In the original query, this internal row goal was applied during query optimization due to the TOP (8) clause (adding a FAST 8 query hint would have a similar effect).
When a row goal is applied, cardinality estimates are scaled down from the full set on the assumption that potential matches are distributed evenly throughout the data. Where this assumption does not hold (i.e. the matches are skewed toward the end of the set) or where accurate cardinality estimation is difficult, the execution plan ends up processing many more rows than the optimizer expected.
There are several ways to work around this problem when it occurs. One is to execute the query without applying the row goal logic. Microsoft provide documented and supported trace flag 4138 for this purpose. In addition, you can apply this trace flag to a single query using the QUERYTRACEON hint, which is also documented and supported for use with trace flag 4138. The full syntax needed is OPTION (QUERYTRACEON 4138). This will produce a plan optimized for the case where all potential matches need to be checked, rather than stopping after the first 8 are found. To be clear, the query will still only produce a maximum of 8 rows of output – the trace flag just changes the optimizer's approach to finding those rows.
A second solution is to rewrite the query using alternate syntax that happens to generate an execution plan that works better for you in practice. This is where the DBA's knowledge of the data and wider system requirements comes into play. If you know that the query will usually find 8 matches quickly, you might prefer the row-goal plan. If the more normal case is that fewer than 8 matches exist, you could prefer a different plan. Most often, you will end up choosing a plan that works acceptably well for both cases.

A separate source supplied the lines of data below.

Computed values

tetragonal InO in P41212 by HSE => lowest photon energy hν with α ≥ 10 μm⁻¹ 3.717 eV, 589 nm reflectivity 11.24 %, refractive index n (λ = 589 nm) 2.009, extinction coefficient κ (λ = 589 nm) 0.000, refractive index n (λ = 193 nm) 1.575, extinction coefficient κ (λ = 193 nm) 0.913
PdGeS in Pca21, +1.5% biaxial strain in the (010) plane, other dimensions held by HSE => lowest photon energy hν with α ≥ 10 μm⁻¹ 1.242 eV, 589 nm reflectivity 47.33 %, refractive index n (λ = 589 nm) 4.724, extinction coefficient κ (λ = 589 nm) 1.764, refractive index n (λ = 193 nm) 1.653, extinction coefficient κ (λ = 193 nm) 1.835
orthorhombic LaBiIn2O6 in Pmn21, -1% (010) biaxial strain by r²SCAN => lowest photon energy hν with α ≥ 10 μm⁻¹ 3.883 eV, 589 nm reflectivity 16.20 %, refractive index n (λ = 589 nm) 2.347, extinction coefficient κ (λ = 589 nm) 0.000, refractive index n (λ = 193 nm) 2.316, extinction coefficient κ (λ = 193 nm) 1.399
tetragonal Sr2SnO4 in P42/ncm by GGA-PBEsol => lowest photon energy hν with α ≥ 10 μm⁻¹ 4.045 eV, 589 nm reflectivity 12.57 %, refractive index n (λ = 589 nm) 2.098, extinction coefficient κ (λ = 589 nm) 0.000, refractive index n (λ = 193 nm) 2.291, extinction coefficient κ (λ = 193 nm) 0.936
Ba3As2S8 in P-3m1, +0.75% biaxial strain in the (0001) plane by DD-r2SCANH => lowest photon energy hν with α ≥ 10 μm⁻¹ 4.352 eV, 589 nm reflectivity 14.98 %, refractive index n (λ = 589 nm) 2.263, extinction coefficient κ (λ = 589 nm) 0.000, refractive index n (λ = 193 nm) 2.914, extinction coefficient κ (λ = 193 nm) 1.022
post-perovskite MgGeO3, -2% (100) biaxial strain by HSE => lowest photon energy hν with α ≥ 10 μm⁻¹ 6.208 eV, 589 nm reflectivity 8.695 %, refractive index n (λ = 589 nm) 1.836, extinction coefficient κ (λ = 589 nm) 0.000, refractive index n (λ = 193 nm) 2.076, extinction coefficient κ (λ = 193 nm) 0.176 [expt.: unstrained MgGeO3 (phase not stated): refractive index = 1.755 (at 589 nm, middle principal value)]
monoclinic CuF3 in C2/m, [010], [001] shear strain component = +4.5% by HSE06+D3(BJ) (remark: doubtful: the result may have an error that comes from the set-up or the analysis) => lowest photon energy hν with α ≥ 10 μm⁻¹ 4.026 eV, 589 nm reflectivity 8.716 %, refractive index n (λ = 589 nm) 1.838, refractive index n (λ = 193 nm) 0.676, extinction coefficient κ (λ = 193 nm) 0.943
orthorhombic SbNO2F6 in Cmmm, at 2 GPa by r2SCAN+D3(BJ) => lowest photon energy hν with α ≥ 10 μm⁻¹ 4.933 eV, 589 nm reflectivity 5.238 %, refractive index n (λ = 589 nm) 1.594, extinction coefficient κ (λ = 589 nm) 0.000, refractive index n (λ = 193 nm) 1.790, extinction coefficient κ (λ = 193 nm) 0.103
4H-SnS2, at 2 GPa by r2SCAN+D3(BJ) => lowest photon energy hν with α ≥ 10 μm⁻¹ 2.591 eV, 589 nm reflectivity 27.14 %, refractive index n (λ = 589 nm) 3.174, extinction coefficient κ (λ = 589 nm) 0.035, refractive index n (λ = 193 nm) 2.482, extinction coefficient κ (λ = 193 nm) 2.455 [expt.: SnS2 (P-3m1) at ambient pressure: refractive index = 2.85 (in the basal plane)]
orthorhombic InB3N2P2 in Pmm2, +3% (010) biaxial strain by evGW@r2SCAN => lowest photon energy hν with α ≥ 10 μm⁻¹ 1.207 eV, 589 nm reflectivity 32.89 %, refractive index n (λ = 589 nm) 3.079, extinction coefficient κ (λ = 589 nm) 1.308, refractive index n (λ = 193 nm) 2.359, extinction coefficient κ (λ = 193 nm) 0.659
cubic BeHg3S4 in P-43m by r²SCAN => lowest photon energy hν with α ≥ 10 μm⁻¹ 2.342 eV, 589 nm reflectivity 26.41 %, refractive index n (λ = 589 nm) 3.066, extinction coefficient κ (λ = 589 nm) 0.364, refractive index n (λ = 193 nm) 2.303, extinction coefficient κ (λ = 193 nm) 1.462
cubic Ca4Ga6O12S in I-43m by HSE => lowest photon energy hν with α ≥ 10 μm⁻¹ 5.470 eV, 589 nm reflectivity 6.793 %, refractive index n (λ = 589 nm) 1.705, extinction coefficient κ (λ = 589 nm) 0.000, refractive index n (λ = 193 nm) 2.123, extinction coefficient κ (λ = 193 nm) 0.342
triclinic BaAg2SiS3Se in P1 by r2SCAN0 => lowest photon energy hν with α ≥ 10 μm⁻¹ 4.465 eV, 589 nm reflectivity 15.98 %, refractive index n (λ = 589 nm) 2.332, extinction coefficient κ (λ = 589 nm) 0.000, refractive index n (λ = 193 nm) 2.548, extinction coefficient κ (λ = 193 nm) 1.326
InAl4As4Sb in I-4m2, at 2 GPa by HSE => lowest photon energy hν with α ≥ 10 μm⁻¹ 2.931 eV, 589 nm reflectivity 28.97 %, refractive index n (λ = 589 nm) 3.330, extinction coefficient κ (λ = 589 nm) 0.060, refractive index n (λ = 193 nm) 1.647, extinction coefficient κ (λ = 193 nm) 2.814
tetragonal AuAl3In2Se8 in P-4 by GW (G0W0@HSE06) => lowest photon energy hν with α ≥ 10 μm⁻¹ 3.350 eV, 589 nm reflectivity 22.32 %, refractive index n (λ = 589 nm) 2.790, extinction coefficient κ (λ = 589 nm) 0.066, refractive index n (λ = 193 nm) 2.636, extinction coefficient κ (λ = 193 nm) 1.515
PbAg2GeO4 in I222 by GGA-PBEsol => lowest photon energy hν with α ≥ 10 μm⁻¹ 2.131 eV, 589 nm reflectivity 25.42 %, refractive index n (λ = 589 nm) 2.957, extinction coefficient κ (λ = 589 nm) 0.449, refractive index n (λ = 193 nm) 1.751, extinction coefficient κ (λ = 193 nm) 1.066
LiAg2Cl3 in Cmcm by DD-RSH-CAM => lowest photon energy hν with α ≥ 10 μm⁻¹ 6.294 eV, 589 nm reflectivity 8.838 %, refractive index n (λ = 589 nm) 1.846, extinction coefficient κ (λ = 589 nm) 0.000, refractive index n (λ = 193 nm) 2.429, extinction coefficient κ (λ = 193 nm) 0.231
trigonal KNaZnCdSbAs in P3m1 by evGW@r2SCAN => lowest photon energy hν with α ≥ 10 μm⁻¹ 1.771 eV, 589 nm reflectivity 29.70 %, refractive index n (λ = 589 nm) 3.280, extinction coefficient κ (λ = 589 nm) 0.587, refractive index n (λ = 193 nm) 1.200, extinction coefficient κ (λ = 193 nm) 1.462
rhombohedral La6IrO12 in R-3, +2% (0001) biaxial strain by r²SCAN => lowest photon energy hν with α ≥ 10 μm⁻¹ 1.760 eV, 589 nm reflectivity 23.73 %, refractive index n (λ = 589 nm) 2.525, extinction coefficient κ (λ = 589 nm) 0.904, refractive index n (λ = 193 nm) 2.402, extinction coefficient κ (λ = 193 nm) 0.920
orthorhombic MgZnGa2Al2O8 in Imm2, -1% (001) biaxial strain by GW (G0W0@r2SCAN) => lowest photon energy hν with α ≥ 10 μm⁻¹ 6.934 eV, 589 nm reflectivity 6.961 %, refractive index n (λ = 589 nm) 1.717, extinction coefficient κ (λ = 589 nm) 0.000, refractive index n (λ = 193 nm) 1.990, extinction coefficient κ (λ = 193 nm) 0.079
γ-TeO2, +1% strain applied along the [001] axis by r²SCAN => lowest photon energy hν with α ≥ 10 μm⁻¹ 3.882 eV, 589 nm reflectivity 15.25 %, refractive index n (λ = 589 nm) 2.281, extinction coefficient κ (λ = 589 nm) 0.000, refractive index n (λ = 193 nm) 2.194, extinction coefficient κ (λ = 193 nm) 1.312 [expt.: unstrained TeO2 (phase not stated): refractive index = 2.26 (at 633 nm, circularly polarised light)]
tetragonal VAsO5 in P4/nmm by DD-RSH-CAM => lowest photon energy hν with α ≥ 10 μm⁻¹ 5.627 eV, 589 nm reflectivity 10.21 %, refractive index n (λ = 589 nm) 1.939, extinction coefficient κ (λ = 589 nm) 0.000, refractive index n (λ = 193 nm) 2.678, extinction coefficient κ (λ = 193 nm) 0.986
tetragonal Ba2AgLiTe2F2 in P-4m2, [001], [100] shear strain component = +4.5% by evGW@r2SCAN => lowest photon energy hν with α ≥ 10 μm⁻¹ 4.303 eV, 589 nm reflectivity 14.87 %, refractive index n (λ = 589 nm) 2.255, extinction coefficient κ (λ = 589 nm) 0.000, refractive index n (λ = 193 nm) 2.346, extinction coefficient κ (λ = 193 nm) 1.945
trigonal LaTaN2O in P3221 by HSEsol => lowest photon energy hν with α ≥ 10 μm⁻¹ 2.644 eV, 589 nm reflectivity 26.57 %, refractive index n (λ = 589 nm) 3.127, extinction coefficient κ (λ = 589 nm) 0.001, refractive index n (λ = 193 nm) 2.161, extinction coefficient κ (λ = 193 nm) 1.444
orthorhombic CaHF in Pmmn by r²SCAN => lowest photon energy hν with α ≥ 10 μm⁻¹ 4.707 eV, 589 nm reflectivity 6.968 %, refractive index n (λ = 589 nm) 1.717, extinction coefficient κ (λ = 589 nm) 0.000, refractive index n (λ = 193 nm) 1.846, extinction coefficient κ (λ = 193 nm) 0.733
orthorhombic ZnGeP2 in Fdd2 by HSE => lowest photon energy hν with α ≥ 10 μm⁻¹ 2.907 eV, 589 nm reflectivity 28.94 %, refractive index n (λ = 589 nm) 3.328, refractive index n (λ = 193 nm) 2.221, extinction coefficient κ (λ = 193 nm) 2.793 [expt.: ZnGeP2 (chalcopyrite, I-42d): refractive index = 3.09]
rhombohedral perovskite LaAlO3, [0001], [11-20] shear strain component = +1.5% by HSE => lowest photon energy hν with α ≥ 10 μm⁻¹ 6.211 eV, 589 nm reflectivity 11.65 %, refractive index n (λ = 589 nm) 2.037, extinction coefficient κ (λ = 589 nm) 0.000, refractive index n (λ = 193 nm) 2.724, extinction coefficient κ (λ = 193 nm) 0.273 [expt.: unstrained LaAlO3 (R-3c): refractive index = 2 (at 1240 nm, spectroscopic ellipsometry)]
CO2 in P42/mnm by rev-vdW-DF2 => lowest photon energy hν with α ≥ 10 μm⁻¹ 7.688 eV, 589 nm reflectivity 5.178 %, refractive index n (λ = 589 nm) 1.589, extinction coefficient κ (λ = 589 nm) 0.000, refractive index n (λ = 193 nm) 1.941, extinction coefficient κ (λ = 193 nm) 0.000 [expt.: CO2 (cubic): refractive index = 1.4 (at 589 nm, solid CO2)]
triclinic Al4B2N2As3P in P1 by B1WC => lowest photon energy hν with α ≥ 10 μm⁻¹ 3.177 eV, 589 nm reflectivity 26.30 %, refractive index n (λ = 589 nm) 3.104, extinction coefficient κ (λ = 589 nm) 0.049, refractive index n (λ = 193 nm) 2.611, extinction coefficient κ (λ = 193 nm) 2.631
monoclinic H4CuO2F2 in C2/m by HSE => lowest photon energy hν with α ≥ 10 μm⁻¹ 7.467 eV, 589 nm reflectivity 3.821 %, refractive index n (λ = 589 nm) 1.486, extinction coefficient κ (λ = 589 nm) 0.000, refractive index n (λ = 193 nm) 1.613, extinction coefficient κ (λ = 193 nm) 0.019 [expt.: refractive index = 1.502 (powder, at 589 nm, least principal value, grain immersion)]
tetragonal HfV2WO10 in P4, at 10 GPa by mTASK => lowest photon energy hν with α ≥ 10 μm⁻¹ 3.941 eV, 589 nm reflectivity 17.48 %, refractive index n (λ = 589 nm) 2.437, extinction coefficient κ (λ = 589 nm) 0.011, refractive index n (λ = 193 nm) 2.007, extinction coefficient κ (λ = 193 nm) 1.253
trigonal Ge2Bi2S5 in P-3m1 by LDA => lowest photon energy hν with α ≥ 10 μm⁻¹ 1.355 eV, 589 nm reflectivity 55.53 %, refractive index n (λ = 589 nm) 5.967, extinction coefficient κ (λ = 589 nm) 2.266, refractive index n (λ = 193 nm) 0.959, extinction coefficient κ (λ = 193 nm) 1.549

There are many different ways to express the same logical requirement in SQL. One that you haven't tried yet is to check for a row with status 100 using EXISTS, and check there is no row with status > 100 using NOT EXISTS. I can't promise this will perform best, but it is something else to try. If you know a row with status 100 must always exist for a row in the related table, you could skip the EXISTS check there.
The execution time varies depending on the input parameters. Yes, there is one/two versions that run in 4.5ms but it is parameter dependent.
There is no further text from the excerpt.